### WORK INSTRUCTIONS
Below are the entries; state how many of their lines contain the string "from", and nothing more.

** Opening RECORD EXTRACTS block **

Measurements on LiNbO3 (R3c) find a refractive index of 2.2 (at 1060 nm, 298 K). Within HSE06+BSE, paraelectric LiNbO3 in No. 167 is found to have an EB of the lowest-lying direct exciton of 0.431 eV and a n_BSE(589 nm) of 2.532. CsZnInCl6 in P312 was studied in r2SCAN meta-GGA, where its conduction-band effective mass equals 0.79 m0. chalcopyrite CuBSe2 (6 GPa) was studied in HSE06 hybrid DFT, where its conduction-band effective mass equals 0.38 m0. URhGa5 in No. 123 was studied in GGA-PBEsol, where its mean atomic volume equals 17.3 Å³/atom. GeAsSe in No. 52 (biaxially strained by +2.25% in the (001) plane) was studied in r2SCAN+D3(BJ), where its elastic strain energy equals 7.322 meV atom⁻¹ and its direction-averaged in-plane stress σip (positive for tension) equals 2.017 GPa. Ni2CoAgIn2 in No. 38 was studied in r2SCAN meta-GGA, where its largest on-site spin moment equals 2.182 μB. In experiments on ScV0.5P0.5O4 (alloy, I41/amd) at ambient pressure, the band gap is 3.46 eV (295 K, diffuse reflectance). Sc2VPO8 in I-4m2 (at 1.5 GPa) was studied in HSE06 hybrid DFT, where its calculated energy band gap equals 4.54 eV. Within GGA-PBEsol, Bi2AlS4I in No. 12 (biaxially strained by -1% in the (001) plane) is found to have a mean atomic volume of 25.1 Å³/atom. W3S2Se2Te2 in No. 156 (P3m1 ordering, 8% unlike pairs) was studied in LAK (remark: doubtful: it includes the strain energy of another functional's geometry), where its configurational energy relative to the ordered P3m1 structure containing 0% unlike pairs equals -10.80 meV atom⁻¹. KIrS2 in No. 164 was studied in HISS, where its bulk modulus B equals 83 GPa. CaSeO3 in P21/c (-0.75% biaxial strain in the (010) plane) was studied in r2SCAN meta-GGA (remark: doubtful), where its hole effective mass (harmonic mean over directions) equals 3.687 m0. Within SG4, Mo2P in No. 140 is found to have a ΔEf of -0.45 eV/atom. BiInO3 in Pna21 (-1.6% uniaxial strain along [010]) was studied in r2SCAN meta-GGA (remark: doubtful), where its conduction-band effective mass equals 0.88 m0. Within r2SCAN meta-GGA, Sn3Si2 in No. 74 is found to have a ρ of 4.792 g/cm³, a mean nearest-neighbour distance of 2.586 Å, an a-axis length of 4.293 Å, a unit-cell parameter b of 4.322 Å, a unit-cell edge length c of 30.80 Å and a mean bond length between the Sn site and its 4 nearest neighbours of 2.699 Å. ScBN2 in C2/m was studied in GGA-PBEsol, where its near-Fermi-level density of states (DOS, window half-width ≈ 0.2 eV) equals 0.122 states/eV per atom. Within r2SCAN meta-GGA, Co3Mo2Al in No. 123 is found to have a single-crystal elastic constant C33 of 393.7 GPa, a single-crystal elastic constant C44 of 175.9 GPa, a νH of 0.262, a polycrystalline longitudinal elastic wave velocity vl of 7.008 km/s, a transverse sound velocity vt of the polycrystalline aggregate of 3.981 km/s and an elastic Debye temperature θD of 572.8 K.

Calculated properties

## As2O2S (Pmn21)
r2SCAN+rVV10 results
frequency of the highest optical mode at q = 0 neglecting LO–TO splitting: 777 cm⁻¹
Raman shift of the strongest line from 120 to 400 cm⁻¹: 374 cm⁻¹
Raman scattering efficiency of the strongest peak in the 120–400 cm⁻¹ range: 651.0 10⁻⁹ per cm and steradian
total Raman scattering efficiency in the 120–400 cm⁻¹ range (excluding LO modes): 1516.6 10⁻⁹ per cm and steradian
fraction of the full spectrum's integrated Raman intensity due to the strongest line from 120 to 400 cm⁻¹: 28 %

## PbPdSr (Pnma)
DFT-r2SCAN results
magnetic moment: 0.00 Bohr magnetons per atom

## sodium thioarsenate (P-421c)
DFT-PBEsol results
volume per atom: 21.5 Å3/atom

## magnesium indium sulfide (P-3m1)
DFT-r2SCAN results
ΔHf: -1.02 eV per atom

** Closing RECORD EXTRACTS block **

### TASK RESULT
2